” I stitch therefore I am” should be my working motto; unimaginable as I hated Needlework at primary school so much that I used to be ‘proper poorly’ every Wednesday afternoon – until my mother found the repeating pattern and dealt with it. So the headmistress, Miss King, (who took the needlework classes while the boys did woodwork) knowing I loved ‘Art’ gave me a piece of Binca counted thread fabric and some coloured threads to embroider instead of hemming an apron – we were 7 years of age! But what brilliant thinking and well ahead of its time; and here I still am, some 60+ years later – a professional hand stitcher.
her stitched gardens
Flowers are a specialisation of my work, particularly for the commissioned garden embroideries, where the flowers in their positions must be recognisable within the garden portrait. I am fascinated by the history and evolution of flowering plants, their myths and histories. I have made many flower studies and constantly refer to them when experimenting with different textile techniques and materials.
her stitched drawings
The stitched drawings below show a variety of different techniques, ‘long and short’ for the densely packed illustrative pieces, the hounds and the hand are typical of this stitch. But other favourite and essentially simple stitches used are running and whipped running stitch – this makes a more fluid line than back stitch.
her stitched materials
The different materials I also use for stitching have resulted in more decorative experimentations than my traditional stitching into cloth.
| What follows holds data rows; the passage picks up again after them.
Values from experiment

formula & method & defect level below the conduction band [eV] \\
\hline
Si (donor, deep level, for O) & experiment & 0.16 \\
InP (deep acceptor, approximate, for Fe) & experiment & 0.65 \\
Ge (double donor, +/++, for oxygen thermal donor, Hall) & experiment & 0.037 \\
SiC (P63mc, 4H, donor, heavily doped, nitrogen concentration about 3e18 cm-3, for N) & experiment & 0.029 \\
Si (diamond, acceptor, electron-irradiated, for oxygen-vacancy complex) & experiment & 0.17 \\
Ge (irradiated, for As-vacancy pair (E-centre)) & experiment & 0.27 \\
Si (electron-irradiated, for divacancy or vacancy-phosphorus pair) & experiment & 0.4 \\
Si (charge transition disputed, for vacancy-phosphorus pair (E-center)) & experiment & 0.47 \\
Si (E-center, (-/0), for P-vacancy pair) & experiment & 0.45 \\
Si (for As-vacancy pair) & experiment & 0.4 \\
Si (acceptor, (0/-), bistable, for interstitial carbon-substitutional carbon pair) & experiment & 0.17 \\
Si (acceptor, -/0 transition, approximate, for divacancy) & experiment & 0.42 \\
Ge (donor, singlet ground state, for As) & experiment & 0.015 \\
GaP (donor, for Ge) & experiment & 0.2 \\
Si (donor, thermal ionization energy, for Sb) & experiment & 0.039 \\
Si (E centre, radiation-induced, for vacancy-phosphorus complex) & experiment & 0.44 \\
GaP (F-43m, zincblende, donor, for Se) & experiment & 0.1 \\
Ge (acceptor, second of three levels, for Au) & experiment & 0.2 \\
Si (donor, formed by heat treatment at 400-500 C, for SiO4 oxygen complex) & experiment & 0.16 \\
GaAs (bent undoped n-type crystal, tentative assignment to dislocations, for partial dislocation) & experiment & 0.8 \\
GaAs (donor, As site, approximate, for S) & experiment & 0.006 \\
Si (for Co-H complex) & experiment & 0.4 \\
BN (cubic, donor, activation energy from resistance slope, for Si, 298 to 873 K) & experiment & 0.24 \\
Ge (acceptor, for Pt) & experiment & 0.2 \\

Experimental results

formula, source, thermal conductivity [W/(m K)]
"KF (at either 0 C or 20 C, 273 to 293 K)", lab-measured, 7.1
"Si0.95Ge0.05 (B-doped, p-type, 1080 K)", lab-measured, 7.4
"NaCl (rock-salt, 195 K)", lab-measured, 10
Gd, lab-measured, 9.1
"Al (99.75% Al, 293 K)", lab-measured, 229
"Ag (99.999% pure, annealed, 300 K)", lab-measured, 410
B4C (773 K), lab-measured, 19
"Ho (P63/mmc, hcp, 298 K)", lab-measured, 16
Au, lab-measured, 316
"KZnF3 (cubic perovskite, Cr3+-doped laser crystal, 298 K)", lab-measured, 6
"Au (highest-purity specimen, 100 K)", lab-measured, 345
"Al6Si2O13 (mullite, along c, 298 K)", lab-measured, 8
"Na (high purity, 100 K)", lab-measured, 130
KCl (300 K), lab-measured, 6.4
"Mg2Al4Si5O18 (ceramic, cordierite, commercial substrate)", lab-measured, 5
MgO (1273 K), lab-measured, 8.4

Measured properties

In the laboratory, InAs (F-43m, zincblende, to rock-salt, on loading) shows a transition pressure of 7 GPa.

Laboratory data

Researchers measured Ni(NO3)2(H2O)6 and found that its density is 2.1 g/cm³. Researchers measured InSb (cubic, at the melting point) and found that its density is 5.7 g/cm³. When CaBr2(H2O)6 (P-31m, I13) is measured, the density is 2.3 g/cm³. When Na (solid near melting point) is measured, the density is 0.95 g/cm³.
H₂O is known to have a band gap of 7.4 eV.

YH₃ is a semiconductor whose band gap is 2.45 eV.

It takes about 2.91 eV to lift an electron across the band gap of C₂₀H₆F₁₂N₂S₂.

The accepted value for the band gap of KH₂PO₄ is 7.0 eV.

The accepted value for the band gap of GdBrH₂ is approximately 2.66 eV.

Mg₂NiH₄ exhibits a band gap of 1.68 eV.

C₁₄H₁₀ is characterized by a band gap of 3.9 eV.

C₂₂H₁₈NPCuI and C₁₀H₈ have band gaps of 2.3 and 5.0 eV, respectively.

$E_g$(Si₆O₃H₆) = 2.6 eV.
Measured properties

| formula | core-level binding energy [eV], lab-measured |
|---|---|
| Ti (Ti 2p3/2, for Ti) | 453.6 |
| TiO2 (film, 2p1/2, Cr-doped micro-arc oxidation film, for Ti) | 464.5 |
| Mo (L3 (2p3/2), for Mo) | 2520.2 |
| C (1s, for C) | 284.2 |
| Er (4p3/2, for Er) | 320.2 |
| Ga (M2 (3p1/2), for Ga) | 107 |
| Rh (3d5/2, for Rh) | 307.5 |
| Mo2N (3p3/2, for Mo) | 394.3 |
composition, source, elastic constant C13 [GPa]
"Se (P3221, at room temperature, on a single crystal)", lab-measured, 20.2
"Mn3Ge (P63/mmc, hexagonal kagome, antiferromagnetic, 300 K)", lab-measured, 12.5
"BeO (P63mc, 300 K)", lab-measured, 88.48
Y (P63/mmc), lab-measured, 20
"ZrSiO4 (I41/amd, zircon, 293 K)", lab-measured, 160
"CH4N2S (Pnma, 293 K)", lab-measured, 5.67
InPS4 (I-4), lab-measured, 26.6
Ca0.96Na0.04Al1.96Si2.04O8 (P-1), lab-measured, 55.3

AuSn (298 K) by measurement -> resistivity 11.1 μΩ cm
Bi2Sr2CaCu2O8 (Bi-2212, annealed at 745 C in 1000 mbar O2, 300 K) by measurement -> resistivity 178 μΩ cm
Zr (298 K) by measurement -> resistivity 48.5 μΩ cm
Au0.1526Pd0.8474 (350 K) by measurement -> resistivity 21.51 μΩ cm
Cu (film, as-deposited film on TiN) by measurement -> resistivity 2.3 μΩ cm
Pd (100 K) by measurement -> resistivity 2.634 μΩ cm
Sm (rhombohedral, 295 K) by measurement -> resistivity 100 μΩ cm
Ag0.855Cd0.145 (85 wt% Ag, 15 wt% Cd contact alloy, average value, 293 K) by measurement -> resistivity 4.8 μΩ cm
Pd0.925Cr0.075 (electrical conductivity, 1673 K) by measurement -> resistivity 71.38 μΩ cm
SnCu5 (298 K) by measurement -> resistivity 27.5 μΩ cm
Cr2AlC (ceramic) by measurement -> resistivity 71.4 μΩ cm
C (graphite, electrical conductivity, in the basal plane) by measurement -> resistivity 50 μΩ cm
Co (hexagonal, 300 K) by measurement -> resistivity 5.99 μΩ cm
ZrC (80 K) by measurement -> resistivity 45 μΩ cm
Nd (residual resistivity subtracted, 80 K) by measurement -> resistivity 25 μΩ cm
Ta (polycrystal, 99.96% purity, 293 K) by measurement -> resistivity 12.5 μΩ cm
Ni (polycrystal, soft-annealed commercially pure nickel) by measurement -> resistivity 8.5 μΩ cm
TaGe1.5Si0.5 (77 K) by measurement -> resistivity 28 μΩ cm
TaSi2 (hexagonal) by measurement -> resistivity 46 μΩ cm
Rb (bcc) by measurement -> resistivity 12.1 μΩ cm
Al0.9448Mg0.0552 (400 K) by measurement -> resistivity 6.51 μΩ cm
MoSi2 (I4/mmm, tetragonal, MoSi2 type, along c, 298 K) by measurement -> resistivity 12.6 μΩ cm
Cr (873 K) by measurement -> resistivity 40 μΩ cm
Ni (commercial purity) by measurement -> resistivity 10 μΩ cm
Ag (hard-drawn, 293 K) by measurement -> resistivity 1.75 μΩ cm
Co0.5Fe0.5 (approximate composition, typical value) by measurement -> resistivity 4 μΩ cm
Au (conductivity, 99.9% pure, 172.7 K) by measurement -> resistivity 1.37 μΩ cm
Ag (low-frequency conductivity) by measurement -> resistivity 1.64 μΩ cm
GdB4 (ceramic, sintered, corrected for 22-30% porosity, 298 K) by measurement -> resistivity 31.1 μΩ cm
Rb (solid at melting point, 312.1 K) by measurement -> resistivity 13.7 μΩ cm
Sb (273 K) by measurement -> resistivity 36 μΩ cm
Zn (hcp, 293 K) by measurement -> resistivity 5.8 μΩ cm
Laboratory data

TlSb(PS3)2 (P21) by measurement -> melting point 854 K
C9H4Cl3IO (C2/c) by measurement -> melting point 364 K
Rb2S3 (Cmc21) by measurement -> melting point 483 K
TaC (Fm-3m) by measurement -> melting point 4041 K
CaAg (Cmcm) by measurement -> melting point 938 K
KH4F5 (I41/a) by measurement -> melting point 345 K
CsSnI3 (Pm-3m) by measurement -> melting point 724 K
RuAl (Pm-3m) by measurement -> melting point 2306 K
C12H12O4 (C2/m) by measurement -> melting point 433 K
C3H5N3O8 (Cmc21) by measurement -> melting point 341 K
LaAlO3 (Pm-3m) by measurement -> melting point 2407 K
TlInSe2 (I4/mcm) by measurement -> melting point 1023 K
Cs3Sb2I9 (P63/mmc, polycrystal) by measurement -> melting point 890 K
ThZn4 (I4/mmm) by measurement -> melting point 1368 K
InBi (P4/nmm) by measurement -> melting point 382 K
B2O3 (P3121) by measurement -> melting point 723 K
KCN5O2 (P21/c) by measurement -> melting point 441 K
RbOH (Fm-3m) by measurement -> melting point 655 K
C3H8O (P21/m) by measurement -> melting point 148 K
Sb2S3 (Pnma) by measurement -> melting point 823 K
NaClO3 (P213) by measurement -> melting point 535 K
EuCdGeSe4 (Ama2) by measurement -> melting point 1155 K
Mg2Ge (Fm-3m) by measurement -> melting point 1375 K
C4N6O7 (P212121) by measurement -> melting point 336 K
Y4Ti(SeO)4 is a narrow-gap material whose band gap is 0.32 eV.

The band gap in CuYO2 amounts to around 3.5 eV.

| compound | band gap [eV], measured |
|---|---|
| Cs2AgBiBr6 (Fm-3m, film, cubic double perovskite, optical absorption spectroscopy, 295 K) | 1.9 |
| ZnO2 (Pa-3, nanostructure, optical absorption) | 4.6 |
| MoSe2 (P63/mmc, few layer, 2 layers, STS dI/dV band-edge fitting) | 1.72 |
| Li2IrO3 (C2/m, optical conductivity onset) | 0.34 |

Below are a variety of materials, they range from paper, vellum (antelope hide) and leather to porcelain and copper with vitreous enamel ( fused glass) that is my major alternative to fabric. I stitch in wire, linen or cotton threads and use traditional decorative stitches to both pattern and join the sections together. Having many flower studies I constantly refer to them when experimenting with different textile techniques and materials.